Provided text START

Articles, podcasts and news about Swift development, by John Sundell.

The power of sets in Swift

Published on 04 Mar 2018
Discover page available: The Standard Library

Although Set is one of those core data structures that you see in almost every programming language, it sometimes get a bit overlooked as our default choice for storing collections of non-keyed objects tends to be to use an Array.

This week, let's take a look at a few different examples of when using a set can lead to more predictable performance & simpler code, as well as how to use some of Swift's Set type's lesser known - yet very powerful - features. Let's dive in!

Constant time

One of the key characteristics of a Set is that it stores its members based on hash value rather than by index (like Array does). In other words, it sacrifices guaranteed member order to gain constant (O(1)) lookup time. The simplest use case for this is when you're storing a potentially large collection of unordered values, like when keeping track of all the IDs of a user's friends:

struct User {
    var friendIDs = Set<UUID>()
}

By using a set here rather than, for instance, an array - we can avoid any performance bottlenecks that we could easily encounter for users with a large amount of friends. To check whether a given user is friends with another user, we'd use the contains API - which for an array could require each element to be inspected, while always being a quick hash value lookup for a set, regardless of the size of the collection.

Indexing

So sets are great for when you don't care about the order of a collection, but they can also be very useful if we need to optimize certain code paths even when an ordered collection (like an array) is used.

Let's say we're building an app that lets the user rate movies, and we want to include a list that shows all the movies that the user has rated, in order. To be able to do that, we need to store the ratings in a way that preserves the order, like this:

class RatingsManager {
    private typealias Rating = (score: Int, movieID: UUID)

    private var ratings = [Rating]()
}

However, a very common operation in our app is to check whether the user has rated a given movie. We often need to perform this kind of lookup in performance-critical code paths (like when scrolling a table view), so we wouldn't want to rely on an O(n) operation like iterating through the ratings array:

extension RatingsManager {
    func containsRating(for movie: Movie) -> Bool {
        for rating in ratings {
            if rating.movieID == movie.id {
                return true
            }
        }

        return false
    }
}

Even though we can't use a set as our main storage for ratings (since that would destroy the order), we can use one as an index. Indexing is a very common technique when designing databases, as it lets us fast track certain operations based on storing additional metadata as keys. The cool thing is that we can use the same kind of technique to give our containsRating API constant time complexity.

Provided text END

• Brief:
According to the article on sets in Swift, what does a Set sacrifice in order to gain constant (O(1)) lookup time?

Data shown START

Approximate values from a learned model for known or invented materials (not simulated directly)

We ran ML-r2SCAN meta-GGA on Bi2Pd2Pt (space group C2/c) and found that its atomization energy per atom with SOC is 3.48 eV/atom.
{"formula": "Ca2FSn5", "sg": "Pbam, no. 55", "xc": "ML-DFT-r2SCAN", "spectral width of the indefinite-permittivity range [eV]": 0.00}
ML-r²SCAN+rVV10 predicts that monolayer SnS2 on Co(10-10) has a unrelaxed work of separation of 5.8 J/m². ML-r2SCAN meta-GGA gives the (101̄0) AuMgAs surface in P6̄2m, No. 189 a work function of 4.3 eV. ML-r2SCAN meta-GGA predicts that the (100) Rb₂S₃ surface in Cmc2₁, No. 36 has an ionization energy of 4.3 eV. an ML model of the study of adsorption in HSE06 (starting from r²SCAN's structures) predicts that the (0001) Mo surface in P6₃/mmc, No. 194 has an adsorption energy of H by HSE06 of -0.8 eV. ML-r2SCAN meta-GGA gives Y3FeO7 in Cmcm a static dielectric constant of 35. ML-r²SCAN+rVV10 predicts that C14H6Dy2K2O18 in P-1 (remark: 4f levels left out) has a predicted band gap of 3.5 eV. ML-r²SCAN+rVV10 predicts that glassy Ag₃₃Ge₂₇Te₂₇Se₁₃ (remark: a learned potential made the glass) has a Young's modulus of 37 GPa. ML-r2SCAN meta-GGA gives a pair of Fe_Co and Co_Fe antisite defects in Co₄Fe₃V in Im3̄m, No. 229 (charge: 0) an energy to exchange two nearby atoms of 0.2 eV. ML-r2SCAN meta-GGA gives Ir₃Mo on a-HfSiO₄ (remark: a learned potential made the glass) a unrelaxed work of separation of 1.3 J/m². ML-r²SCAN+rVV10 gives glassy Se₇₉Ge₁₁P₁₀ (remark: a learned potential made the glass) a Young's modulus of 13 GPa. ML-HSE06 with spin-orbit coupling where it matters, over all directions gives SbH₃F₂ in I4̄, No. 82 a mean electron effective mass of 0.8 m_e. ML-r2SCAN meta-GGA predicts that Al₂SrSi₂ in P6₃/mmc, No. 194 has a shear modulus of 40 GPa. ML-HSE06+SOC gives In0.75Ga0.25As0.625P0.375/In0.1875Ga0.8125As0.8125P0.1875 on GaAs(001) (remark: this method failed a lab check) a hole barrier from the first layer into the second of 0.1 eV. ML-r2SCAN meta-GGA predicts that Ba₇SiGa₆O₁₈ in R3̄, No. 148 (at a temperature of 300 K) has an isotopically pure lattice thermal conductivity of 1.2 W/(m K). ML-r2SCAN meta-GGA predicts that the (001) Ga₂PtBa surface in Cmcm, No. 63 has a surface energy of 0.9 J/m2. ML-r²SCAN with hybrid band edges predicts that a GaN channel with an a-GaScO₃ dielectric (remark: a learned potential made the glass; this method failed a lab check) has an electron barrier of 1.2 eV. ML-r2SCAN meta-GGA predicts that ZrInAgSe₃ in C222₁, No. 20 has an electronic permittivity of 13. ML-r2SCAN meta-GGA predicts that Ga₄CuRh₅ in P4/mmm, No. 123 has a phonon-limited resistivity at 300 K of 8 μΩ cm. ML-r2SCAN meta-GGA gives glassy MgO–La₂O₃–Al₂O₃–SiO₂ (68.8 mol% MgO, 14 mol% La₂O₃, 13.4 mol% Al₂O₃, 3.8 mol% SiO₂) (remark: a learned potential made the glass) a formation energy of -3.1 eV/atom. ML-r2SCAN meta-GGA gives Tl₂Pb₂Se in R3̄m, No. 166 a bulk modulus of 29 GPa. ML-HSE06 hybrid DFT gives Pb_Bi in BiSrO₂Br in Cmcm, No. 63 (remark: further charges may be stable) a transition level above valence band (+1/0) of 0.7 eV. ML-r2SCAN meta-GGA gives GaSiS₃ in R3̄, No. 148 an electronic permittivity by r2SCAN of 6.7. ML-r2SCAN meta-GGA gives Mg₂TeS in Cm, No. 8 a static dielectric constant of 7. ML-r2SCAN meta-GGA gives the (10-11) surface of Mg3Mn2N4 in R-3m a surface energy of 1.3 J/m2. ML-r2SCAN meta-GGA predicts that Hf₄Si in C2/m, No. 12 has a predicted band gap of 0.0 eV. ML-r²SCAN with HSE06's shift predicts that amorphous Mo65Y35 oxide (remark: a learned potential made the glass; this method failed a lab check) has a predicted Tauc gap of 4.1 eV. ML-r2SCAN meta-GGA gives Si as a dilute alloying solute in Ir in Fm3̄m, No. 225 a heat of solution from its element of -0.4 eV. ML-r2SCAN meta-GGA predicts that amorphous SiO2/HfO2 with an oxide layer of 75% Ac and 25% Ge (remark: a learned potential made the glass; this method failed a lab check; the HfO2 is largely crystalline) has a threshold shift of -0.53 V. ML-r²SCAN+rVV10 predicts that MgSrSb₂ in P4/nmm, No. 129 has a plasma frequency of 4.1 eV. ML-r²SCAN with HSE06's shift gives glassy Bi₂O₃-GeO₂ (molar ratio 72.4:27.6) (remark: a learned potential made the glass; this method failed a lab check) a predicted Tauc gap of 3.2 eV. ML-r2SCAN meta-GGA gives a pair of Ag_Ge and Ge_Ag antisite defects in Ag₂CaGe₂ in I4/mmm, No. 139 (charge: 0) an energy to exchange two nearby atoms of 0.8 eV. ML-r2SCAN meta-GGA gives the (0001) surface of Cs3Bi2Br6F3 in P-3m1 an ionization energy of 6.5 eV.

Data shown END

• Answer section:
Guaranteed member order.